Blasche Alexander alexander.blasche at theqtcompany.com
Wed Feb 24 22:53:06 CET 2016


> -----Original Message-----
> From: Development [mailto:development-
> bounces+alexander.blasche=theqtcompany.com at qt-project.org] On Behalf Of
> Andreas Holzammer
...
> Am 22.02.2016 um 23:52 schrieb Thiago Macieira:
> > On segunda-feira, 22 de fevereiro de 2016 21:08:12 PST Knoll Lars wrote:
> >> I can see the reasoning here, just as well as I see the reasoning of the
> >> people that would like to get rid of VS2012 as quickly as possible.
> >
> > Why do we need to get rid of it? What are the problems with it, aside from
> > lack of certain C++11 support?
> >
> 
> Mostly yes we see a demand in getting new c++ features into Qt. As far
> as my knowlege goes is that WEC2013 bundles they compiler with the SDK
> which is produced by the Platform Builder. As of now I did not see any
> indication that this bundled compiler will be updated(right now they
> bundle the VS2012 compiler). All websites which I did read say if you
> read closely that they are supporting the new Visual Studio IDE, but
> will take the toolchain of the SDK which is provided.
> 
> Basically it means we are stuck with Visual Studio 2012 c++ featureset
> for Windows Embedded Compact 2013.

I spoke to the Microsoft guys on Embedded World today. They confirmed that it is 2012 and there are no plans to update this. In fact that went as far as saying that the relevant development team behind WEC2013 has been abandoned to the point that the essential support is barely possible. 

> If we want to support newer C++ with Qt 5.8 we would need to drop the
> complete platform.

And this is the main reason behind this push.

> On terça-feira, 23 de fevereiro de 2016 19:16:48 PST Andreas Holzammer wrote:
> > As of problems to support it in newer Qt Versions, I can say the market
> > share right now is not very big, as also already indicated by someone
> > else.
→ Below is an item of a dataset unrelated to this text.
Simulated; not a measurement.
{"formula": "CuInHfS4", "space_group": "Imma", "property": "self-trapping of a carrier as a small polaron", "of": {"carrier": "hole"}, "method": {"name": "r²SCAN supercell at one k-point, searched from several distortions in PBEsol, with the carrier's self-interaction avoided by taking its energy from an orbital of the distorted, neutral cell and its forces from a run with a twentieth of it, and corrected for the cell's size", "program": "VASP 6.6.1, with our DFT code for the permittivities, and pydefect 0.10.1 for the correction", "known_error": "In 34 cases in oxides and halides, of which only three were free holes, it agreed with measurement on whether a carrier traps itself."}, "notes": ["The values leave out spin–orbit coupling.", "The remaining notes are on the crystal's structure and ground state.", "r²SCAN puts Cu's and Ag's filled d levels too high, so such a compound's gap is typically 0.6 to 1.1 eV too narrow, and can close."], "caution": "Some of these results are doubtful; see the notes after them.", "values": {"trapping_energy_eV": null}, "structure": {"cell": {"a": 7.321, "b": 7.398, "c": 10.643}, "sites": [["Cu", "4e", 0, 0.25, 0.6203], ["In", "4a", 0, 0, 0], ["Hf", "4c", 0.25, 0.25, 0.25], ["S", "8h", 0, 0.0093, 0.2546], ["S", "8i", 0.2469, 0.25, 0.0085]], "relaxed_in": "r²SCAN", "starting_structure": "a calculated one from the Alexandria database"}, "ground_state": {"method": "r²SCAN", "program": "our DFT code", "energy_above_hull_meV_per_atom": 26, "magnetic_order": "none"}, "notes_on_the_results": {"notes": ["The supercell has 56 atoms, and its images lie 10.4 Å apart. In that cell, at one mean-value k-point, away from Γ, VASP relaxed six starting distortions with PBEsol. In r²SCAN, at that k-point, the undistorted cell's highest filled orbital is 60% on Cu, 34% on S and 6% on Hf, counting only what lies within spheres about the atoms. The hole's level is the energy of the highest filled orbital of the distorted, neutral cell.", "Self-trapping energy: not settled, since from one starting structure its level reached the other band edge, which a semilocal gap puts too near, and the method can't follow it there.", "No starting structure that finished left the hole localised."]}, "run_times": {"this_property": ["Our DFT code, r²SCAN single point (14 atoms, 45 k-points): 16 s on 4 vCPUs (Intel Xeon).", "Our DFT code, r²SCAN DFPT permittivity and Born charges with their ground state (14 atoms, 3×3×3 k-mesh): 4.8 min on 16 vCPUs (Intel Xeon).", "Our DFT code, r²SCAN DFPT Γ-point phonons with their ground state (14 atoms, 3×3×3 k-mesh): 13 min on 16 vCPUs (Intel Xeon)."]}}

Hardware vendors do release right now more experimental support
> > for WEC2013, which means there might be years until they reach a decent
> > market share.
> 
> To be clear: are you expecting WEC2013 market share to increase?
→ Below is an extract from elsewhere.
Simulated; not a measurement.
{"formula": "RbHgTe", "space_group": "Imm2", "property": "electric field gradients and quadrupole couplings", "method": {"name": "r²SCAN+rVV10", "program": "dft", "known_error": "In our tests on 74 crystals, 83 quadrupole couplings of various elements lay typically 10% from the measured ones, and within 25% four times in five, though small ones can be far off."}, "notes": ["The gradients are for atoms at rest. Vzz is the tensor's principal value of largest size. A coupling is the size of eQVzz/h, for the isotope's tabulated quadrupole moment Q (Stone, IAEA, INDC(NDS)-0833, 2021). A site's number counts its element's sites in the structure's order. The gradients are calculated with harder PAW data than usual, which can change the gradients at elements other than Hg by about a tenth.", "Spin–orbit coupling is left out, which can move the gradients at and beside Hg and Te. In our tests it moved some heavy elements' by next to nothing, and Bi's in Bi₂Se₃ by over half."], "caution": "Some of these results are doubtful; see the notes after them.", "values": {"sites": {"Rb1": {"Vzz_1e21_V_per_m2": 2.86, "asymmetry": 0.5, "isotope": "87Rb", "quadrupole_coupling_size_MHz": 9.24, "highest_NQR_line_MHz": 4.81}, "Rb2": {"Vzz_1e21_V_per_m2": 5.26, "asymmetry": 0.27, "isotope": "87Rb", "quadrupole_coupling_size_MHz": 17.0, "highest_NQR_line_MHz": 8.6}, "Te": {"Vzz_1e21_V_per_m2": -36.9, "asymmetry": 0.43}}}, "structure": {"cell": {"a": 4.841, "b": 10.025, "c": 8.605}, "sites": [["Rb", "2a", 0, 0, 0], ["Rb", "2b", 0, 0.5, 0.12], ["Hg", "4d", 0, 0.1397, 0.3709], ["Te", "4d", 0, 0.2636, 0.6939]], "relaxed_in": "r²SCAN+rVV10", "starting_structure": "a calculated one from the Alexandria database"}, "ground_state": {"method": "r²SCAN+rVV10", "program": "dft", "energy_above_hull_meV_per_atom": 43, "magnetic_order": "none"}, "notes_on_the_results": {"notes": ["Among the atoms of Hg, Vzz lies along 2 different directions.", "At Rb1, Rb2 and Te, a coarser mesh of k-points may change the gradient by up to a quarter, or by 0.04 × 10²¹ V/m² where it is small.", "The remaining notes are on the crystal's structure and ground state.", "The crystal's relaxation began in space group Cm with 6 atoms in the primitive cell, and ended within 0.03 Å of the higher symmetry of space group Imm2.", "The ground state's bands, in r²SCAN+rVV10, touch or overlap only slightly, and that functional can close a real gap."]}, "run_times": {"this_property": ["r²SCAN+rVV10 single point with electric field gradients, 2 runs (6 atoms, 800 eV cutoff): 92 s (1,080 k-points) and 2.8 min (2,160 k-points) on 16 vCPUs (Intel Xeon)."]}}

Those projects which would grow this market would have to have acquired their license already as I have heard that new WEC2013 licenses are not handed out anymore. At the very least you have to "twist" Microsoft's arms to get hold of one. That's not a good starting point for a growing market. This is a firm Micosoft management decision despite the mentioned offering gaps.

>On Tuesday, 23 February 2016 13:09:10 WET Thiago Macieira wrote:
> > But you cannot commit major refactorings to improve stability in an patch
> > release, especially not the LTS release. Remember that 5.6 is also the last
> > release to support WEC7, so you cannot risk its stability for a platform
> > that's only experimental.

> But are we going to need major refactorings ? We need to know the state of
> wec2013 before discussing further, no point in speculating on what was meant
> by "experimental".

The answer is no. The principle feature set is working. There are some gaps related to device debugging but those gaps are due to non-open protocols. The term "Experimental" is a rather bad choice of word.

The commitment towards WEC2013 in Qt 5.6 is what really matters due to its LTS character. By the time 5.6 support runs out Qt 5.8 support has been ancient history.

In summary Qt does not gain anything from pushing WEC2013 to 5.8:

- Potential Qt Customers are not stranded due to 5.6
- WEC2013 in 5.8 doesn't really enable more projects
- MS says it is dead and licenses are hard to come by
- the currently visible project pipeline is rather dry on this platform

*But* our C++11 offering is yet longer chained.

There simply is no justification for such a move on the business and technical side.